The glass industry has learned many lessons in recent years, partly in response also to natural threats such as hurricanes, and has worked in partnership with engineers, architects and scientists to build better, stronger and safer glazing systems.
Of course, no facade of any material could withstand an assault such as what happened on 9/11. However, the glass industry has managed to achieve protective levels that would have been impossible a decade ago. Companies like Wrightstyle have spent the intervening period better understanding adverse loading and the blast dynamics of different kinds of attack, then building and testing systems to withstand them.
Wrightstyle’s test regime in Europe, the US and the Far East tests both the glass and its framing system together in integrated units that it has also designed. That element of design compatibility is vital to the integrity of the overall system and in an uncertain world compatibility is everything.
In the biggest test, Wrightstyle subjected its structurally-glazed system to the equivalent of 500kilos of TNT, acknowledged as an average-sized lorry bomb.
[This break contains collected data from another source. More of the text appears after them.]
{"compound": "interface of Si with Al0.8125Ga0.1875As0.875P0.125, coherently strained to (001)-oriented Ge", "method": "ML-HSE06 + SOC", "remark": "this method failed a lab check", "CBO (Al0.8125Ga0.1875As0.875P0.125 relative to Si) [eV]": 0.70}
{"compound": "interface of MgS1−xTex (x = 0.9375) with ZnxMg1−xTe (x = 0.4375), coherently strained to (001)-oriented CdTe", "method": "ML-HSE06 + SOC", "remark": "this method failed a lab check", "CBO (Zn0.4375Mg0.5625Te relative to MgS0.0625Te0.9375) [eV]": -0.19}
{"compound": "Hg0.0625Zn0.9375S0.6875Te0.3125/In0.5Ga0.5As0.25P0.75 on GaAs(001)", "method": "ML-HSE06 + SOC", "remark": "this method failed a lab check", "CBO (In0.5Ga0.5As0.25P0.75 relative to Hg0.0625Zn0.9375S0.6875Te0.3125) [eV]": -0.08}
{"compound": "Si0.71875Ge0.28125/Si0.8125Ge0.1875 on Si0.6875Ge0.3125(001)", "method": "ML-HSE06 + SOC", "remark": "this method failed a lab check", "CBO (Si0.8125Ge0.1875 relative to Si0.71875Ge0.28125) [eV]": -0.08}
{"compound": "In0.4375Ga0.5625As/GaAs0.75P0.25 on GaAs0.5P0.5(001)", "method": "ML-HSE06 + SOC", "remark": "this method failed a lab check", "CBO (GaAs0.75P0.25 relative to In0.4375Ga0.5625As) [eV]": 0.52}
{"compound": "interface of InxGa1−xSb (x = 0.3125) with AlAs1−xSbx (x = 0.75), coherently strained to (110)-oriented GaSb", "method": "ML-HSE06 + SOC", "remark": "this method failed a lab check", "CBO (AlAs0.25Sb0.75 relative to In0.3125Ga0.6875Sb) [eV]": 0.43}
{"compound": "CdS0.375Se0.5625Te0.0625/InP on InP(110)", "method": "ML-HSE06 + SOC", "remark": "this method failed a lab check", "CBO (InP relative to CdS0.375Se0.5625Te0.0625) [eV]": 0.26}
{"compound": "interface of In0.125Ga0.875As0.625Sb0.375 with InxGa1−xAs (x = 0.5), coherently strained to (001)-oriented In0.75Al0.25As", "method": "ML-HSE06 + SOC", "remark": "this method failed a lab check", "CBO (In0.5Ga0.5As relative to In0.125Ga0.875As0.625Sb0.375) [eV]": -0.24}
{"compound": "interface of InAs1−xSbx (x = 0.0625) with InxAl1−xSb (x = 0.0625), coherently strained to (110)-oriented AlP", "method": "ML-HSE06 + SOC", "remark": "this method failed a lab check", "CBO (In0.0625Al0.9375Sb relative to InAs0.9375Sb0.0625) [eV]": 0.40}
{"compound": "interface of GaAs with Zn0.125Mg0.875S0.3125Se0.6875, coherently strained to (001)-oriented GaAs", "method": "ML-HSE06 + SOC", "remark": "this method failed a lab check", "CBO (Zn0.125Mg0.875S0.3125Se0.6875 relative to GaAs) [eV]": 0.34}
{"compound": "Zn0.75Mg0.25Se/In0.1875Ga0.8125Sb on Ge(110)", "method": "ML-HSE06 + SOC", "remark": "this method failed a lab check", "CBO (In0.1875Ga0.8125Sb relative to Zn0.75Mg0.25Se) [eV]": -0.28}
{"compound": "interface of InAs with Si, coherently strained to (110)-oriented AlAs0.5P0.5", "method": "ML-HSE06 + SOC", "remark": "this method failed a lab check", "CBO (Si relative to InAs) [eV]": 0.35}
{"compound": "interface of InxAl1−xAs (x = 0.4375) with AlAs1−xSbx (x = 0.125), coherently strained to (001)-oriented In0.5625Al0.4375As", "method": "ML-HSE06 + SOC", "remark": "this method failed a lab check", "CBO (AlAs0.875Sb0.125 relative to In0.4375Al0.5625As) [eV]": 0.05}
{"compound": "interface of In0.125Al0.375Ga0.5As0.125P0.875 with In0.1875Al0.25Ga0.5625As0.3125Sb0.6875, coherently strained to (001)-oriented AlSb", "method": "ML-HSE06 + SOC", "remark": "this method failed a lab check", "CBO (In0.1875Al0.25Ga0.5625As0.3125Sb0.6875 relative to In0.125Al0.375Ga0.5As0.125P0.875) [eV]": 0.29}
{"compound": "interface of AlAs1−xSbx (x = 0.125) with InxAl1−xAs (x = 0.25), coherently strained to (001)-oriented InP", "method": "ML-HSE06 + SOC", "remark": "this method failed a lab check", "CBO (In0.25Al0.75As relative to AlAs0.875Sb0.125) [eV]": 0.16}
{"compound": "interface of AlAs with CdxMg1−xS (x = 0.4375), coherently strained to (001)-oriented GaAs", "method": "ML-HSE06 + SOC", "remark": "this method failed a lab check", "CBO (Cd0.4375Mg0.5625S relative to AlAs) [eV]": -0.38}
{"compound": "interface of InAs1−xPx (x = 0.25) with ZnS1−xSex (x = 0.875), coherently strained to (110)-oriented GaAs", "method": "ML-HSE06 + SOC", "remark": "this method failed a lab check", "CBO (ZnS0.125Se0.875 relative to InAs0.75P0.25) [eV]": 0.56}
{"compound": "In0.6875Al0.3125As/In0.1875Ga0.8125P0.5Sb0.5 on InP(110)", "method": "ML-HSE06 + SOC", "remark": "this method failed a lab check", "CBO (In0.1875Ga0.8125P0.5Sb0.5 relative to In0.6875Al0.3125As) [eV]": 0.28}
{"compound": "In0.875Ga0.125As/ZnSe on InP(001)", "method": "ML-HSE06 + SOC", "remark": "this method failed a lab check", "CBO (ZnSe relative to In0.875Ga0.125As) [eV]": 0.75}
{"compound": "interface of ZnxCd1−xSe (x = 0.25) with InxAl1−xAs (x = 0.5), coherently strained to (001)-oriented Zn0.625Cd0.375Se", "method": "ML-HSE06 + SOC", "remark": "this method failed a lab check", "CBO (In0.5Al0.5As relative to Zn0.25Cd0.75Se) [eV]": 0.56}
{"compound": "interface of AlAs1−xSbx (x = 0.875) with InAs, coherently strained to (001)-oriented In0.5625Ga0.4375Sb", "method": "ML-HSE06 + SOC", "remark": "this method failed a lab check", "CBO (InAs relative to AlAs0.125Sb0.875) [eV]": -1.33}
{"compound": "GaAs/ZnS0.1875Te0.8125 on InP(001)", "method": "ML-HSE06 + SOC", "remark": "this method failed a lab check", "CBO (ZnS0.1875Te0.8125 relative to GaAs) [eV]": 0.85}
{"compound": "interface of ZnSe with In0.5Al0.5As0.4375P0.5625, coherently strained to (001)-oriented In0.5625Al0.4375P", "method": "ML-HSE06 + SOC", "remark": "this method failed a lab check", "CBO (In0.5Al0.5As0.4375P0.5625 relative to ZnSe) [eV]": 0.20}
{"compound": "Al0.8125Ga0.1875N/In0.3125Al0.1875Ga0.5N on GaN(0001)", "method": "ML-HSE06 + SOC", "remark": "this method failed a lab check", "CBO (In0.3125Al0.1875Ga0.5N relative to Al0.8125Ga0.1875N) [eV]": -1.58}
{"compound": "interface of InxGa1−xAs (x = 0.3125) with Zn0.5625Mg0.4375S0.8125Se0.1875, coherently strained to (001)-oriented Zn0.875Cd0.125Se", "method": "ML-HSE06 + SOC", "remark": "this method failed a lab check", "CBO (Zn0.5625Mg0.4375S0.8125Se0.1875 relative to In0.3125Ga0.6875As) [eV]": 0.68}
{"compound": "interface of InxGa1−xSb (x = 0.5) with In0.0625Al0.9375As0.5625Sb0.4375, coherently strained to (001)-oriented In0.25Al0.75As", "method": "ML-HSE06 + SOC", "remark": "this method failed a lab check", "CBO (In0.0625Al0.9375As0.5625Sb0.4375 relative to In0.5Ga0.5Sb) [eV]": 0.25}
{"compound": "In0.5625Ga0.4375Sb/InSb on GaSb(001)", "method": "ML-HSE06 + SOC", "remark": "this method failed a lab check", "CBO (InSb relative to In0.5625Ga0.4375Sb) [eV]": -0.01}
{"compound": "interface of Si with InP1−xAsx (x = 0.25), coherently strained to (001)-oriented Si0.6875Ge0.3125", "method": "ML-HSE06 + SOC", "remark": "this method failed a lab check", "CBO (InP0.75As0.25 relative to Si) [eV]": 0.21}
{"compound": "interface of Al0.3125Ga0.6875As0.625Sb0.375 with GaP1−xSbx (x = 0.5), coherently strained to (001)-oriented InP", "method": "ML-HSE06 + SOC", "remark": "this method failed a lab check", "CBO (GaP0.5Sb0.5 relative to Al0.3125Ga0.6875As0.625Sb0.375) [eV]": 0.07}
{"compound": "interface of Si1−xGex (x = 0.4375) with Ge, coherently strained to (001)-oriented Si0.3125Ge0.6875", "method": "ML-HSE06 + SOC", "remark": "this method failed a lab check", "CBO (Ge relative to Si0.5625Ge0.4375) [eV]": 0.35}
{"compound": "interface of Hg0.375Zn0.3125Mg0.3125S0.4375Se0.3125Te0.25 with Hg0.125Zn0.625Mg0.25Se, coherently strained to (110)-oriented GaAs", "method": "ML-HSE06 + SOC", "remark": "this method failed a lab check", "CBO (Hg0.125Zn0.625Mg0.25Se relative to Hg0.375Zn0.3125Mg0.3125S0.4375Se0.3125Te0.25) [eV]": 0.37}
{"compound": "interface of GaSb with AlAs1−xSbx (x = 0.625), coherently strained to (110)-oriented InP", "method": "ML-HSE06 + SOC", "remark": "this method failed a lab check", "CBO (AlAs0.375Sb0.625 relative to GaSb) [eV]": 0.03}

The independent, and successful, test took place within a specialist and high-security RAF base in the north of England.
Wrightstyle high-performance systems, not just for blast mitigation, can be found from Europe to the Middle and Far East and from the US to South Africa. It is involved in the London Olympics and was involved in the Athens Olympiad. In such a specialist area of design and supply, it’s a very small world.
The real paradox is that, in an age of terrorism, architects are also looking to introduce more daylight into buildings and to reduce energy consumption and carbon emissions. This is a new agenda for the glass industry where sustainability and environmental responsibility are also key design criteria.
One World Trade Center will stand at a symbolic 1,776ft (541m), marking the year 1776 when the American Declaration of Independence was signed. According to the developers ‘it will serve as a beacon of freedom, and demonstrate the resolve of the United States, and the people of New York City.’
Looking ahead, we can perhaps begin to reflect on the emerging Freedom Tower, and of the kind of hope that it offers: an architecture that the glass industry has helped to inspire. An architecture born out of enormous suffering, but once more allowing architects to build mega-structures to inspire.